In a quarter that contained a near-total shutdown of the American economy for at least a few weeks, Robinson’s truckload volumes were only down 4.5%; LTL volumes were down just 2%.
NAST’s headcount, on the other hand, was down 7.6% compared to a year ago, suggesting that Robinson’s freight brokers are more productive (more volume per employee) than a year ago.
Global Forwarding, which includes Robinson’s ocean container and air cargo business, knocked it out of the ballpark as the third-party logistics provider (3PL) was able to exploit much tighter air cargo capacity while passenger fleets were grounded. Forwarding gross revenues were up 19.5% year-over-year, net revenues were up 14.8%, and income from operations were up 120.8%.
“Second quarter total revenues for the Global Forwarding segment increased 19.5% to
$707.8 million, primarily driven by higher pricing in air due to reduced air cargo capacity, increased charter flights and larger shipment sizes,” Robinson reported.
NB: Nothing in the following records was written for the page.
72
Lattice="9.0932 0 0 -4.5466 9.0856 0 0 0 24" pbc="T T F"
Si 2.273 3.452 5.5
Si 6.82 3.452 5.5
Si -2.273 7.995 5.5
Si 2.273 7.995 5.5
Si 0 2.289 6.172
Si 4.546 2.289 6.172
Si 0 6.832 6.172
Si 4.546 6.832 6.172
Mo 2.273 1.168 6.82
Mo 6.82 1.168 6.82
Mo -2.273 5.711 6.82
Mo 2.273 5.711 6.82
Si 0 0.047 7.468
Si 4.546 0.047 7.468
Si 0 4.59 7.468
Si 4.546 4.59 7.468
Si 2.273 3.426 8.141
Si 6.82 3.426 8.141
Si -2.273 7.969 8.141
Si 2.273 7.969 8.141
Mo -0.001 2.288 8.805
Mo 4.55 2.304 8.764
Mo -0.006 6.817 8.799
Mo 4.554 6.856 8.804
Si 6.815 1.15 9.426
Si 2.279 1.165 9.432
Si -2.257 5.697 9.411
Si 2.253 5.718 9.404
Si 4.523 4.663 10.042
Si -0.007 9.028 10.01
Si 0.004 4.555 10.13
Si -4.542 9.077 10.14
Mo 2.223 3.474 10.732
Mo 6.838 3.398 10.775
Mo -2.254 7.928 10.784
Mo 2.265 7.964 10.769
Si 4.588 2.648 11.236
Si 0.002 2.266 11.406
Si 4.558 6.827 11.445
Si 0.029 6.833 11.469
O 4.015 1.264 11.872
Si 2.232 1.149 12.087
Si -2.239 5.655 12.125
Si 2.278 5.668 12.112
Si 6.869 1.066 12.165
Mo 4.583 4.562 12.745
Mo 0.007 4.487 12.775
Mo -4.524 9.039 12.784
Mo 0.112 8.863 13.035
Si 2.332 3.359 13.341
Si 6.818 3.351 13.365
Si -2.241 7.932 13.384
Si 2.343 7.89 13.444
Si 0.007 2.213 14.002
Si 0.017 6.688 14.091
Si 4.569 6.721 14.081
Si 4.578 2.363 14.464
Mo 2.322 1.065 14.698
Mo 6.906 1.073 14.741
Mo -2.243 5.595 14.714
Mo 2.333 5.585 14.662
Si 4.531 4.619 15.421
Si 4.543 0.131 15.543
Si 0.031 0.341 15.587
Si 0.021 4.833 15.56
Si 6.597 3.282 15.834
Si 1.974 3.241 15.874
Si -2.574 7.798 15.893
Si 2.045 7.744 15.953
O 0.504 3.634 16.678
O -4.07 8.159 16.653
O 0.585 8.16 16.756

Consider the fact that net revenues in air more than doubled (increasing by 104.4%), while air shipments were down 35.5%. The ocean was a different story, where containership lines were better able to rationalize capacity to meet demand. Ocean volumes were down 8.5% and net revenues were down 7.8% compared to the second quarter of 2019.
During the quarter Robinson invested just $10.3 million in capital expenditures against a planned $60-$70 million capex spend for the whole year, making the final year’s total likely to come in at the bottom of the range, the company said.
Management’s guidance in the release vaguely invoked “uncertainty in the freight market and the broader economy.” On tomorrow morning’s conference call with analysts, listeners should hear management speak to July trends and what freight looks like going forward.